On the other side of the coin, RenaissanceRe stands in a good position to take advantage of reinsurance pricing to improve its own retrocessional reinsurance protection. O’Donnell said that the firm will remain open to all forms of protection and capital, including catastrophe funds, traditional reinsurance and other forms of ILS.
O’Donnell is not the only person to suggest that pricing discipline is beginning to slip. Earlier this week Validus Group CEO Ed Noonan said that ILS market discipline waning in Florida. But O’Donnell suggests that pricing discipline may not just be slipping in the ILS space, his comments appear more broadly aimed, that certain players from all forms of capital may be at risk of driving prices too low for the exposures they are assuming.

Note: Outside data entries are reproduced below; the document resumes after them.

DFT results

formula  symmetry  theory  mean atomic volume [Å^3/atom]  experimental value
WSi2N4  P63/mmc, No. 194  r²SCAN+rVV10  10.2  -
Li2CaSiO4  I-42m, No. 121  r²SCAN  10.2  volume 10.33 Å³/atom (diffraction)
D019 WCo3  -  r²SCAN  11.5  volume 11.69 Å³/atom (diffraction)
InNbMoO7  Pca21  r²SCAN+rVV10  12.2  -
CsBaTa3Ru8In2Sn5  Pmm2, No. 25  r²SCAN+rVV10  22.8  -
La3Sb5O12  I-43m, No. 217  r²SCAN  17.5  -
WPt3  Cm  r²SCAN  15.2  -
LiGeSe2  P21/c  r²SCAN+D4  24.7  LiGeSe2 (P-1): volume 23.17 Å³/atom (296 K, diffraction)
Nb7C6  C2/m, No. 12  r²SCAN  12.1  -
Li7GaNb2O10  P-1  r²SCAN  9.1  -
Hf2Ru  P-3m1, No. 164  GGA-PBEsol  17.8  -
Ac2S3  Pnma  r²SCAN  28.1  -
Nd2Ir2O7  R-3, No. 148  r²SCAN  12.4  -
Hf4Sn2N3  P-3m1  r²SCAN  15.3  -
K2Ca3Pt9P7  P-6  r²SCAN+rVV10  17.1  -
Ti2HSe  P4/nmm, No. 129  r²SCAN+rVV10  14.0  -
MgZr8Al2Pb3SnN4  Pm, No. 6  r²SCAN  19.1  -
TaWSe4  P-3m1, No. 164  r²SCAN+D4  21.6  -
Sr4ThO2(O2)4  I4/m  r²SCAN  14.1  -
LuMgCu  P-62m, No. 189  r²SCAN  20.1  -
In17CmAs6Se36  P1, No. 1  r²SCAN+rVV10  27.5  -
RbThS2  R-3m  r²SCAN  28.7  -
Cu17In9Ga9RhO36  P3m1, No. 156  r²SCANh  12.2  -
TiCu2P2  P-3m1, No. 164  r²SCAN  14.2  -
MgScReN4  Imma, No. 74  r²SCAN  11.7  -
Hf2Si3Te  Cmcm  r²SCAN+rVV10  19.1  -
ZnFe2(SeO4)4  P-1  r²SCAN+U  16.6  -
LaMnBi2  P4/nmm, No. 129  r²SCAN  28.8  -
Ag15InGaP15N32  I-4, No. 82  r²SCANh  11.1  -
Y7Rh2Te2  Imm2, No. 44  r²SCAN  27.1  -
ordered MgTe0.25Se0.75  R-3m, No. 166  r²SCAN  21.9  -
Co48Si23C  Pm, No. 6  r²SCAN  10.4  -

Those who do lose discipline will risk being bitten should the 2014 Atlantic hurricane season throw up a landfalling storm or two. It will not take much, at least not as much as in previous years, for attachment points on reinsurance policies to be reached this wind season with coverage terms expanded and lower pricing helping cedents buy cover lower down.
Dropping your pricing too far, while giving away too much, is a very risky strategy. The reinsurance market has been caught out for this in the past. Let’s hope for the market’s sake that any lack of discipline is restricted to the few and the majority continue to underwrite with their capitals risk appetite in mind.